Commerce Minister Wang Wentao highlighted that China’s economic scale is supported by one of the world’s most comprehensive industrial systems, which includes more than 200 mature industrial clusters spanning sectors from consumer electronics to advanced materials and new energy vehicles. Beyond industrial infrastructure, Wang noted China’s human capital pool is undergoing a transformative shift: the country now boasts the world’s largest community of scientists and engineers, with its full-time equivalent R&D personnel ranking first globally.

This growing innovation capacity has earned global recognition: the 2025 Global Innovation Index released by the World Intellectual Property Organization last September marked the first time China broke into the global top 10 for innovation performance.

Han emphasized that after years of sustained investment, China’s indigenous innovation capacity has passed a critical inflection point, and external pressure cannot reverse its development trajectory. “In areas where gaps remain, we will accelerate efforts to catch up and run alongside,” Han said. “In areas where we have strengths, we will achieve running alongside and ultimately leading — striving to realize higher-level technological self-reliance.”

China’s push to cultivate new quality productive forces represents a fundamental paradigm shift, prioritizing scientific breakthroughs, green transition and digital integration over the traditional factor-driven growth model of the past. At the same time, the country is actively expanding international collaboration in these high-growth fields, targeting foreign investment in advanced manufacturing, modern services, high-tech industries and environmental protection and energy conservation.

Roland Busch, CEO of German industrial conglomerate Siemens, pointed out that while the 15th Five-Year Plan emphasizes independent innovation, it also recognizes the critical role of foreign technology and capital in achieving China’s ambitious development goals. Busch described the new five-year blueprint as an open invitation for foreign companies to deepen their participation in China’s domestic production system, adding that China serves as both a core market and a key source of innovation for Siemens. In late March, the company launched 26 new products developed and manufactured in China for distribution to global markets.

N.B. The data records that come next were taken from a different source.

## polar orthorhombic Hf₀.₅Zr₀.₅O₂ (space group 29) with cation-site Al at 6.25% and compensating O vacancies on 1.56% of the O sublattice, (001) growth plane, 0% biaxial strain, disorder represented by a single quasi-random Hf₁₅Zr₁₅Al₂O₆₃ supercell
r2SCAN+rVV10 results
crystal volume per cation-sublattice site: 33.21 Å³
avg. polar displacement of anions vs. ideal fluorite lattice sites: 0.236 Å
(σxx + σyy)/2 with z along the plane normal, tensile positive: 0.0 GPa

## reaction TiF₄* + H* → TiF₃* + HF* on Si-terminated C54-TiSi₂(111)
RPBE//rev-vdW-DF2 results
remark: this method puts whole depositions too far uphill
reaction energy at infinite separation of the adsorbed species: 1.16 eV

## bond scission in CCHC* to give CHC* and a carbon adatom on Rh(111) with a pre-existing oxygen adlayer of 13.9 atoms per nm², lateral cell area: 1.01 nm²
harmonic transition-state theory on optB88-vdW//rev-vdW-DF2 results
remark: the same calculation in rev-vdW-DF2 missed its lab check on clean surfaces' barriers; an adsorbed atom has sunk below the surface; the saddle has no imaginary mode on a rigid slab; the surface itself rearranges; the layer rearranges into a higher form than its reference, and a lower one may exist; the barrier may be too low, as DFT didn't follow the whole path
common logarithm of the rate constant of the back reaction in s⁻¹ per site, at 300 °C and unit coverages: -3.9

## interstitial O in amorphous InGaZnO₄ (cooling rate of 3 × 10¹² K/s), charge -1, with O bonded to Zn at 2.01 Å, Ga at 2.01 Å, In at 2.28 Å
r2SCAN results
remark: a learned potential made the glass
net Bader charge of that oxygen atom: -0.88 e

## gaseous YH(OEt)2⁻, doublet, anion of: diethoxohydridoyttrium
ωB97X-D3(BJ) results
Hirshfeld partial charge on yttrium: 0.12 e
Hirshfeld (stockholder) charge of the terminal H directly attached to the central Y: -0.31 e
Hirshfeld charge on each ethoxo ligand: -0.40 e
Hirshfeld Nα − Nβ for the Y atom: 0.93
Hirshfeld spin population of the monatomic H ligand on the central Y: 0.02
Hirshfeld spin population on each ethoxo ligand: 0.02

## bare Ru(0001), reaction [C4H9N]H* + HfCp(NMe2)3 → [C4H9N]Hf(C5H5)(NMe2)2* + HNMe2 (HfCp(NMe2)3 = (cyclopentadienyl)tris(dimethylamido)hafnium) at a full inhibitor layer of butylamine (bound by BuNH2 → C4H10N* + ½ H2; 2.5 per nm²), 1.57 nm² cell
r2SCAN+rVV10 results
remark: not checked against measurements
final-state energy with products adsorbed, relative to reactants at infinite separation: -0.14 eV

## cubic tungsten in Im3̄m, (210) face, vicinal to (110), no surface reconstruction
r2SCAN+rVV10 on rescaled PBEsol geometries results
remark: not checked against measurements
specific surface energy: 4.40 J m-2
experiment: W (Im-3m): mean surface energy = 2.9 J/m²

## tetragonal Ta₄N₃ in I4/mmm, vacancy-mediated tungsten diffusion, ordered alloy, substitutional on Ta sites and paired with V_Ta, chemical-potential limits at the pure elements or where vacancies form spontaneously, no competing phases considered
PBEsol on r2SCAN geometries results
remark: the same calculation in r2SCAN missed its lab check; a lower path may be missing; diffusion in real samples may be far faster
activation energy of diffusion with equilibrium vacancies, Ta-rich: 4.99 eV
activation energy of diffusion with equilibrium vacancies, N-rich: 3.98 eV

## OH-terminated α-cristobalite SiO₂(101), 4.9 single SiOH/nm², reaction O-SiH(NMe2)2* + O3 → O-SiH(NMe2)(NMeCH2-OOOH)* (oxidant's insertion; following O-H* + SiH(NMe2)3 → O-SiH(NMe2)2* + HNMe2; the grafted Si is bonded to one O of the surface), lateral cell area of 1.63 nm²
HSE06-D3(BJ)//r2SCAN+rVV10 results
remark: not checked against measurements; an electron probably moves on adsorption; the surface has already gained unpaired spins
adsorption energy before reaction (negative if bound): -0.07 eV

## S at the Σ9 (114)[1-10] symmetric tilt grain boundary in bcc Mo, interstitial, 2.37 solute atoms per nm²
LAK + Landauer transport results
remark: the same calculation in r2SCAN missed its lab check on pure metals' clean boundaries; may not be converged
solute contribution to the specific grain boundary resistance: 0.14 fΩ m²
specific resistance: 1.10 fΩ m²
mean electron reflection probability: 56.5 %
area-normalized Landauer conductance: 0.5145 ×10¹⁵ S/m²

## GaN in P63mc, I2 stacking fault on (0001), under 3% compressive strain along the plane's normal, counting the work against that constant stress
HSE06 on r2SCAN geometries results
change in electron potential energy across the fault in the direction of the cation face: -0.291 eV

## gaseous Co(iPr-dad)2, iPr-dad: 1,4-diisopropyl-1,4-diazabutadiene
PBE0-D3(BJ) results
shortest bond length from the central Co to a ligand N atom: 1.976 Å
d_max(Co-N), central Co to ligand N: 1.982 Å
IAO partial charge of the central Co atom: 1.17 e
Bader charge on the central Co: 1.18 e

## entrance-channel complex of the gas-phase Si(OCH₃)₃(CH₂CH₂CH₃) + HOSiH₂OSiH₂OH → Si(OCH₃)₂(CH₂CH₂CH₃)(OSiH₂OSiH₂OH) + CH₃OH reaction, singlet; second reactant: a molecular model of a pair of neighbouring silanols; surface modeled: silica
ωB97X-D3(BJ) results
S − S(separated reactants) at 298 K and 1 bar: -190.5 J/(mol K)
overall charge on the first reactant's atoms by Hirshfeld (stockholder) partitioning: 0.20 e

## gaseous SiH3(OAc)
PBE0-D3(BJ) results
central-atom-to-ligand Si-H distance: 1.480 Å
d_min(Si-O), central atom to ligand: 1.694 Å
longest center-to-ligand Si-O distance: 2.761 Å
IAO partial charge of the central Si atom: 0.88 e
Bader charge of the central Si atom: 2.85 e

## an isolated pair of neutral As and Te atoms, lowest electronic state found, spin-unrestricted
scalar-relativistic r2SCAN results
spin-squared expectation value ⟨S²⟩ at 0.8 Å: 0.78
spin-squared expectation value ⟨S²⟩ at 0.9 Å: 0.77
spin-squared expectation value ⟨S²⟩ at 1 Å: 0.76
spin-squared expectation value ⟨S²⟩ at 1.1 Å: 0.76
spin-squared expectation value ⟨S²⟩ at 1.2 Å: 0.76
spin-squared expectation value ⟨S²⟩ at 1.3 Å: 0.76

## gas-phase protolysis CoCp2 + HI → CoCpI + CpH
ωB97X-D3(BJ) results
transition-state entropy at 298 K and 1 bar (relative to the separated reactants, doublet path, step 1 of 2): -145.3 J/(mol K)
zero-point contribution to the transition-state enthalpy (relative to the separated reactants, doublet path, step 1 of 2): 5.2 kJ/mol

## Cl at the coincidence interface of Ir(111) with Ta-terminated WC-type TaN(0001), one solute atom per 1.02 nm², matched at 16:13 surface cells, rotated by 13.9°, TaN strained by 2.7% and 2.7%
r2SCAN results
remark: not checked against measurements; an idealized interface, with no sites tried inside the TaN; the host has moments that may be an artifact; the conductor would break within itself first
fracture-surface segregation energy of a solute in Ir, from a bulk substitutional site to the Ir fracture surface, negative if bound: -6.28 eV

## amorphous Ga2O3, Ga atom (bonded to 4 O; 2.60 Å from the defect) at interstitial H (charge -1; as H on metal; nearest metals Ga at 1.6 Å, Ga at 2.2 Å, Ga at 2.5 Å, Ga at 2.6 Å and Ga at 3.2 Å)
r2SCAN results
remark: such values missed their lab check; a learned potential made the glass; usually not the lowest form at this charge; includes a lasting rearrangement of the glass
⁷¹Ga quadrupole coupling C_Q (eQV_zz/h): -15.1 MHz
EFG tensor asymmetry: 0.69

## removal of one neutral fluorine atom from RhFCl⁺ in vacuum to leave RhCl⁺
ωB97M-V//ωB97X-D3(BJ) results
remark: not checked against measurements; a ground state's spin is unsure
ΔE of dissociation at 0 K: 2.35 eV

## Si(CH3)(N(C(CH3)(NCH(CH3)2))(CH(CH3)2)) adsorbed on Co(0001)
optB88-vdW//rev-vdW-DF2 results
remark: the same calculation in rev-vdW-DF2 missed its lab check
formation energy referenced to gas-phase CH₄, SiH₄, NH₃ and H₂: 4.52 eV

## gas-phase electron–FeOF₂ collision process yielding the FeF₂⁺ fragment ion, a neutral O atom and 2 free electrons
B2GP-PLYP-D3(BJ)//ωB97X-D3(BJ) results
remark: not checked against measurements; the double hybrid and the other functionals disagree; spin-contaminated; an electronic state is unsure
thermochemical threshold at 0 K: 11.84 eV

## wurtzite beryllium oxide, V_O-V_Be, ground-state structure at each charge state q
HSE06 results
remark: not checked against measurements
algebraically smallest eigenvalue of Pij, the elastic dipole tensor, in the 0 charge state (positive if the crystal expands): 4.6 eV
intermediate eigenvalue of the elastic dipole tensor in charge state 0 (positive for lattice expansion): 8.1 eV
largest principal value of the elastic dipole tensor in charge state 0 (positive for lattice expansion): 9.4 eV

## surface reaction Al(C₂H₅)F_ads → AlF_ads + C₂H₅_ads on RuAl(100), Al termination
harmonic transition-state theory on optB88-vdW//rev-vdW-DF2 results
remark: the same calculation in rev-vdW-DF2 missed its lab check on barriers
log10 kf(200 °C) in s⁻¹: 8.2
log10 kf(300 °C) in s⁻¹: 9.0
log10 kf(400 °C) in s⁻¹: 9.6
common logarithm of the rate constant of the back reaction in s⁻¹ per site, at 300 °C and unit coverages: 11.1

## gas-phase dissociative ionization e⁻ + GeH3(NHtBu) → GeH3 + NHtBu⁺ (rearranged) + 2 e⁻
PBE0-D3(BJ)//ωB97X-D3(BJ) results
remark: not checked against measurements
thermochemical threshold at 0 K: 8.11 eV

Ola Kaellenius, chairman of the Board of Management of Mercedes-Benz Group, echoed this sentiment, noting that China is an indispensable innovation hub, particularly for electric and intelligent vehicle technology. “We are accelerating the next level of localization in China, tapping even more into the potential of its unique local ecosystem,” he said.

Denis Depoux, global managing director of global management consultancy Roland Berger, compared China’s dynamic, competitive market to a fitness club for foreign investors: “Foreign companies have to be competitive, have to move quickly, and have to bring the most cutting-edge innovations to China,” he explained.

Recent investment data reflects growing multinational confidence in China: the number of newly established foreign-invested enterprises in the first two months of 2026 reached 8,631, marking a 14 percent year-on-year increase, according to Ministry of Commerce data.